The task: After locating the line that contains "One run is the", restate it and each later line word for word through the end of the records.

Data supplied:
Crystal record: Al3InS2Se4 (P1)

This crystal was modelled from Ga2SSe2 (Cc) by replacing Ga by Al, then replacing 25% of the Al by In in an ordered pattern.

We optimised the atoms and lattice with plane-wave r2SCAN in our DFT code. We then ran the hybrid HSE06 (our DFT code) on the result. For comparison we relaxed it with PBEsol (our DFT code).

Computing times, on virtual CPUs of a shared AMD EPYC server
Method | k-points | One run
r2SCAN (our DFT code) | 5×5×4 | 3.1 min on 1 CPU
PBEsol (our DFT code) | 5×5×4 | 1.9 min on 1 CPU
HSE06 (our DFT code) | 3×3×2 | 76 s on 1 CPU
DSH (our DFT code) | 3×3×2 | 90 s on 1 CPU
One run is the wall time to compute the 10-atom cell from scratch, at fixed geometry with those k-points, plus any analysis of its bands, orbitals and charges, which differs between methods. One run of DSH (our DFT code) leaves out the run for its permittivity.

The formation energy's elemental references include the S8 molecule.

The crystal is triclinic (P1). Its primitive cell in JSON:
{"lattice_angstrom": [[4.5917, 3.744, -3.4001], [4.5958, 3.682, 3.3376], [0.9998, -7.4225, 0.0687]], "species": ["S", "S", "In", "Al", "Al", "Al", "Se", "Se", "Se", "Se"], "fractional": [[0.0876, 0.271, 0.5942], [0.3107, 0.1155, 0.1222], [0.9439, 0.0694, 0.0164], [0.0593, 0.9265, 0.4998], [0.7475, 0.5555, 0.4908], [0.5596, 0.7643, 0.0013], [0.583, 0.4614, 0.1112], [0.4441, 0.6174, 0.6201], [0.9644, 0.7394, 0.1238], [0.7645, 0.9442, 0.605]]}

Property | r2SCAN | HSE06 | PBEsol
Band gap (eV) | 2.39 | 2.92 | 1.78
Formation energy (eV/atom) | −0.992 | n/a | −0.791
Volume per atom (Å³) | 25.47 | n/a | 24.63
Mean static permittivity | 9.6 | n/a | 11.6
Bulk modulus (GPa) | n/a | n/a | 30

In r2SCAN the gap is direct; the valence edge is mainly S p and Se p. RPA@r2SCAN in the program VASP has no result, as it didn't converge within the allowed steps.

At 0 K, r2SCAN finds no imaginary vibration at the zone centre.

Output:
One run is the wall time to compute the 10-atom cell from scratch, at fixed geometry with those k-points, plus any analysis of its bands, orbitals and charges, which differs between methods. One run of DSH (our DFT code) leaves out the run for its permittivity.

The formation energy's elemental references include the S8 molecule.

The crystal is triclinic (P1). Its primitive cell in JSON:
{"lattice_angstrom": [[4.5917, 3.744, -3.4001], [4.5958, 3.682, 3.3376], [0.9998, -7.4225, 0.0687]], "species": ["S", "S", "In", "Al", "Al", "Al", "Se", "Se", "Se", "Se"], "fractional": [[0.0876, 0.271, 0.5942], [0.3107, 0.1155, 0.1222], [0.9439, 0.0694, 0.0164], [0.0593, 0.9265, 0.4998], [0.7475, 0.5555, 0.4908], [0.5596, 0.7643, 0.0013], [0.583, 0.4614, 0.1112], [0.4441, 0.6174, 0.6201], [0.9644, 0.7394, 0.1238], [0.7645, 0.9442, 0.605]]}

Property | r2SCAN | HSE06 | PBEsol
Band gap (eV) | 2.39 | 2.92 | 1.78
Formation energy (eV/atom) | −0.992 | n/a | −0.791
Volume per atom (Å³) | 25.47 | n/a | 24.63
Mean static permittivity | 9.6 | n/a | 11.6
Bulk modulus (GPa) | n/a | n/a | 30

In r2SCAN the gap is direct; the valence edge is mainly S p and Se p. RPA@r2SCAN in the program VASP has no result, as it didn't converge within the allowed steps.

At 0 K, r2SCAN finds no imaginary vibration at the zone centre.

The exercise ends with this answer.